What sets boxers apart from the rest of us, is their unshakable, unwaving, singular self belief, in spite of the most daunting odds, that they can and indeed will win. And that’s what’s sets them aside as icons, and apart from us mere mortals.
John H Stracey, the pride of Bethnal Green, is just such a man and a legend. At the WBC’s Sixty third Convention in Bangkok, John H has received an award to mark, commemorate and celebrate that historic victory over José Napoles, fifty years ago.
Don José was unanimously elected President of the WBC on December 5th 1975, and just one day later John H became his first champion. Don José always used to call him…My Dear First Champion.

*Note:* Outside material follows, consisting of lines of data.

# Output of a DFT surrogate for real and hypothetical materials (not first-principles results)

Calculations on the monoclinic HfZrO4 (001) [ferroelectric hafnia (100)]/SiC (100) (F-43m) heterointerface with ML-r²SCAN+rVV10 with HSE06 band edges yield an E_v(HfZrO4) - E_v(SiC) of -2.5 eV.
With ML-r²SCAN+rVV10 with HSE06 band edges, we obtain for Pnnm RuAs2(001) on I-42d CuGaS2(101) an E_v(RuAs2) - E_v(CuGaS2) of 0.5 eV.
Calculations on the orthorhombic BaSiO3 (001)/monoclinic Ga4GeO8 (001) heterointerface with ML-r²SCAN+rVV10 with HSE06 band edges yield an E_v(BaSiO3) - E_v(Ga4GeO8) of 0.1 eV.
With ML-r²SCAN+rVV10 with HSE06 band edges, we obtain for the cubic NdPdBi (110)/cubic CsF (100) heterointerface (remark: 4f levels left out) an E_v(NdPdBi) - E_v(CsF) of 6.3 eV.
Calculations on P63mc InN(10-10) on P312 SrGeTeO6(11-20), fit 2 with ML-r²SCAN+rVV10 with HSE06 band edges yield an E_v(InN) - E_v(SrGeTeO6) of 2.4 eV.
With ML-r²SCAN+rVV10 with HSE06 band edges, we obtain for the tetragonal ThCl4 (100)/cubic ZnGa2O4 (100) heterointerface an E_v(ThCl4) - E_v(ZnGa2O4) of 0.9 eV.
Calculations on the cubic Rb2Se (111)/hexagonal InN (0001)A heterointerface with ML-r²SCAN+rVV10 with HSE06 band edges yield an E_v(Rb2Se) - E_v(InN) of -0.8 eV.
With ML-r²SCAN+rVV10 with HSE06 band edges, we obtain for the cubic Ca4Al6O13 (100)/rhombohedral RbHoS2 (10-11) heterointerface (remark: 4f levels left out) an E_v(Ca4Al6O13) - E_v(RbHoS2) of -1.5 eV.
Calculations on the tetragonal SrO2 (001)/cubic ScNiSb (110) heterointerface with ML-r²SCAN+rVV10 with HSE06 band edges yield an E_v(SrO2) - E_v(ScNiSb) of -2.2 eV.
With ML-r²SCAN+rVV10 with HSE06 band edges, we obtain for the rhombohedral RbNdS2 (10-11)/orthorhombic BaSiN2 (010) heterointerface (remark: 4f levels left out) an E_v(RbNdS2) - E_v(BaSiN2) of -2.1 eV.
Calculations on Pmc21 ScAlN2(100) [wurtzite (11-20)] on F-43m GaAs(111)B, fit 2 with ML-r²SCAN+rVV10 with HSE06 band edges yield an E_v(ScAlN2) - E_v(GaAs) of -1.3 eV.
With ML-r²SCAN+rVV10 with HSE06 band edges, we obtain for the cubic AlSb (110)/tetragonal SnO2 (100) heterointerface, coincidence cell 2 an E_v(AlSb) - E_v(SnO2) of 3.2 eV.
Calculations on the orthorhombic Sr3Sn2O7 (001)/cubic InP (110) heterointerface with ML-r²SCAN+rVV10 with HSE06 band edges yield an E_v(Sr3Sn2O7) - E_v(InP) of -2.4 eV.
Calculations on P2/c YTaO4(001) on P63/mmc WSe2(0001) with ML-r²SCAN+rVV10 with HSE06 band edges yield an E_v(YTaO4) - E_v(WSe2) of -3.4 eV.
Calculations on the cubic CuI (100)/cubic RbH (111) heterointerface with ML-r²SCAN+rVV10 with HSE06 band edges yield an E_v(CuI) - E_v(RbH) of 0.5 eV.
Calculations on the orthorhombic BaCu2S2 (001)/rhombohedral Ca2AsI (10-14) heterointerface with ML-r²SCAN+rVV10 with HSE06 band edges yield an E_v(BaCu2S2) - E_v(Ca2AsI) of -0.1 eV.
Calculations on the cubic GaN (100)/tetragonal PbTiO3 (100) heterointerface with ML-r²SCAN+rVV10 with HSE06 band edges yield an E_v(GaN) - E_v(PbTiO3) of 0.0 eV.
With ML-r²SCAN+rVV10 with HSE06 band edges, we obtain for F-43m TiCoSb(110) on I-42d CuInSe2(110), fit 2 an E_v(TiCoSb) - E_v(CuInSe2) of 0.3 eV.
With ML-r²SCAN+rVV10 with HSE06 band edges, we obtain for R-3m RbDyO2(10-14) on R-3c LaAlO3(11-20) (remark: 4f levels left out) an E_v(RbDyO2) - E_v(LaAlO3) of 0.7 eV.
With ML-r²SCAN+rVV10 with HSE06 band edges, we obtain for the rhombohedral BaSnF6 (01-12)/orthorhombic Si2N2O (110) heterointerface an E_v(BaSnF6) - E_v(Si2N2O) of -3.6 eV.
With ML-r²SCAN+rVV10 with HSE06 band edges, we obtain for the cubic MgTe2 (100)/rhombohedral ScAlCO (01-12) heterointerface an E_v(MgTe2) - E_v(ScAlCO) of -0.6 eV.
Calculations on the orthorhombic Ca2Sn (100)/rhombohedral Sb2Te3 (0001) heterointerface with ML-r²SCAN+rVV10 with HSE06 band edges yield an E_v(Ca2Sn) - E_v(Sb2Te3) of 0.6 eV.
Calculations on the orthorhombic Rb2Se3 (010)/cubic BeTe (100) heterointerface with ML-r²SCAN+rVV10 with HSE06 band edges yield an E_v(Rb2Se3) - E_v(BeTe) of -1.0 eV.
Calculations on the orthorhombic Y3TaO7 (110)/cubic PbTe (100) heterointerface with ML-r²SCAN+rVV10 with HSE06 band edges yield an E_v(Y3TaO7) - E_v(PbTe) of -3.0 eV.
Calculations on the monoclinic TaON (11-1)/tetragonal MgF2 (100) heterointerface with ML-r²SCAN+rVV10 with HSE06 band edges yield an E_v(TaON) - E_v(MgF2) of 4.3 eV.
With ML-r²SCAN+rVV10 with HSE06 band edges, we obtain for the monoclinic GdTaO4 (001)/cubic CdTe (110) heterointerface (remark: 4f levels left out) an E_v(GdTaO4) - E_v(CdTe) of -3.0 eV.
Calculations on P-6c2 BaTiSi3O9(0001) on P63/mmc AgCoO2(0001) with ML-r²SCAN+rVV10 with HSE06 band edges yield an E_v(BaTiSi3O9) - E_v(AgCoO2) of -1.9 eV.
With ML-r²SCAN+rVV10 with HSE06 band edges, we obtain for the orthorhombic Zn2SnO4 (001) [spinel (100)]/cubic LiI (100) heterointerface an E_v(Zn2SnO4) - E_v(LiI) of -1.4 eV.
With ML-r²SCAN+rVV10 with HSE06 band edges, we obtain for Fd-3m C(100) on R-3c Al2O3(01-12) an E_v(C) - E_v(Al2O3) of 3.7 eV.
With ML-r²SCAN+rVV10 with HSE06 band edges, we obtain for the cubic Cs2TeCl6 (100)/rhombohedral LaAlO3 (10-14) heterointerface an E_v(Cs2TeCl6) - E_v(LaAlO3) of 0.2 eV.
Calculations on the monoclinic BiVO4 (010)/orthorhombic BaAu2P4 (001) heterointerface with ML-r²SCAN+rVV10 with HSE06 band edges yield an E_v(BiVO4) - E_v(BaAu2P4) of -2.6 eV.
With ML-r²SCAN+rVV10 with HSE06 band edges, we obtain for the rhombohedral RbErO2 (0001)/cubic BaSnO3 (100) heterointerface (remark: 4f levels left out) an E_v(RbErO2) - E_v(BaSnO3) of 2.0 eV.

Time moves and accelerates unforgivingly. John H says: “It doesn’t seem like fifty years one bit. Where the time has gone? I do not know.
“I was convinced I was going to win, because three years earlier José Napoles was fighting a guy from our gym Ralph Charles. José was defending the WBC world title and I sparred with Napolis. My Manager Terry Lawless said to come and spar him. I did four rounds, but in that fourth my Manager advised just jab him and don’t throw anything else.
“I was catching him quite well. I’m actually left handed although I box orthodox. So the left hand was my key. My manager told me that the left was going to be the key to defeat him. We learned a lot from that.”
José Napolis dropped John during round one in the Plaza Del Torros. It was an instant wake up call. John grins and replies: “When it’s world titles, you’ve got to be very careful. It only takes one punch. He caught me. I wasn’t really hurt, but then I realized…what am I doing? So I backed off, got the end of the round over, got back to y corner who were telling me In wasn’t keeping my left hand up and I told them, he’s not going to catch me again.
“I started getting my left hand going and increased the pressure. I put him down in the third, catching him with a left hook. It was a delayed reaction. My manager told me, you’ve got him now. It was another three rounds before I stopped him.
“He was a fantastic boxer. He could shuffle from one side to the other. So it was when I could catch him I did. I was twenty five and three months old.
“I had boxed in Mexico in the Olympics and did well, only losing to Ronnie Harris, the eventual gold medalist. So I knew exactly what In must do there. How to spin it round if you do get caught.”
There had been an awful lot at stake, but also in the victory lunch at the Maria Isabel Sheraton Hotel, across from the Angel of Independence.
John H laughs recalling: “when you box, you’re fetched up on steak. My Dad being typically English, wasn’t keen on foreign foods. When I ordered spaghetti bolognese. He said, no you aren’t eating Italian. He ordered the waiter… give him a medium rare steak. Oh it was such a lovely time.”
To quantify the magnitude of the victory, John H was Britain’s first word welterweight champion since Ted Kid Lewis in 1915. No other British boxer has ever, before or since, won a world title on Mexican soil.